According to School of Education professor Eugene Provenzo, Hirsch’s body of work spurred the conservative movement and increases in standardized testing—“efforts seen reflected in the implementation of the ‘No Child Left Behind’ legislation of the current Bush administration.”

In his new book, Critical Literacy: What Every American Ought to Know (Paradigm Publishers), Provenzo challenges the exclusionary nature of Hirsch’s list, noting that it emphasizes mainstream American culture and marginalizes female, black, Hispanic, gay, and other minority contributions to our national identity. Provenzo supplies his own list of 5,000 terms—concepts like Axis of Evil, blaxploitation, Cuban Missile Crisis, herstory, and Nintendo thumb—that he says should be taught not as an unexamined list of facts but rather as “a starting point for educated discussions that lead to deeper understanding of our diversity and what it means to be a culturally literate American. It’s one of many lists that might be created.”

It took Provenzo about a year to compile the list, relying heavily on suggestions from students and other word-of-mouth contributors. “Getting the first 4,000 terms was easy,” Provenzo says. “It was the last 1,000 that was the most difficult.”
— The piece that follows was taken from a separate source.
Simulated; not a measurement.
{"formula": "NaAgPuBr5", "space_group": "C2/c", "property": "Bader charges", "method": {"name": "r²SCAN+U (U = 1 eV on Pu), with Bader's analysis of the density", "program": "our DFT code", "known_error": "In our tests on over 100 crystals, our DFT code's and VASP's mean charges of an element differed by 0.01 e in the median, and by about 0.3 e at most, in perchlorates, where our DFT code's match a calculation with all the electrons."}, "notes": ["A Bader charge is not an oxidation state: in a salt it's usually smaller, and in an alloy it also counts how the atoms share the space.", "Our own script averages the atoms' charges, and gives any maximum of the density on a bond between two like atoms of a non-metal or metalloid to those atoms.", "The values leave out spin–orbit coupling.", "The remaining notes are on the crystal's structure and ground state.", "With spin–orbit coupling a gap in r²SCAN+U is usually too narrow, so it needn't be nearer the real one than the gap without.", "r²SCAN+U can choose the wrong magnetic order, or give one to a crystal that really has none."], "caution": "The crystal's structure or ground state is in some doubt; see the notes after the results.", "values": {"mean_charges_e": {"Na": 0.89, "Ag": 0.52, "Pu": 1.95, "Br": -0.67}, "mean_basin_volumes_Å3": {"Na": 11.1, "Ag": 24.4, "Pu": 21.6, "Br": 41.6}}, "structure": {"cell": {"a": 8.14, "b": 13.463, "c": 10.533, "beta": 109.12}, "sites": [["Na", "4e", 0, 0.4443, 0.25], ["Ag", "4e", 0, 0.7225, 0.25], ["Pu", "4a", 0, 0, 0], ["Br", "4e", 0, 0.0914, 0.25], ["Br", "8f", 0.1657, 0.4059, 0.9557], ["Br", "8f", 0.1911, 0.1692, 0.6375]], "relaxed_in": "r²SCAN+U (U = 1 eV on Pu)", "starting_structure": "a calculated one from the Alexandria database"}, "ground_state": {"method": "r²SCAN+U", "program": "our DFT code", "energy_above_hull_meV_per_atom": 42, "magnetic_order": "ferromagnetic", "kind_of_order_is_decided_in_this_method": false}, "notes_on_the_results": {"notes": ["The basins leave out 3% of the cell, where the density is under 0.001 electrons per bohr³.", "The remaining notes are on the crystal's structure and ground state.", "The ground state's moments on plutonium are the spins alone, without the orbital moments that spin–orbit coupling brings. The real moments on plutonium, and their order, may be quite different, or they may vanish.", "The magnetic order is undecided, since the lowest states are too close to rank with confidence.", "The gap depends on the order: in r²SCAN+U and on the same k-points, another state, with opposed spins and no net moment, has a gap that is 0.05 eV wider."]}, "run_times": {"this_property": ["Our DFT code, r²SCAN+U single point with Bader charges (16 atoms, 96 k-points, spin-polarised): 94 s on 16 vCPUs (Intel Xeon)."]}}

Known for his creativity and aptitude in multimedia, Provenzo has augmented the release of Critical Literacy with a Web site and a sculptural installation. The installation, which was on display at the 2005 American Educational Studies Association meeting in Charlottesville, North Carolina, is an eight-foot-tall wooden column displaying Hirsch’s 5,000 words pasted to its sides, on top of which are the words Knowledge Is Power and Power Is Knowledge spraypainted in black. “The really fun part of the installation is a digital sound recorder embedded into the hollow part of the pillar that plays my voice gently whispering my list of 5,000 words.”

Students are helping to produce the Web site, www.education.miami.edu/ep/cliteracy, which will link each of Provenzo’s 5,000 terms to Web pages with information on the topic.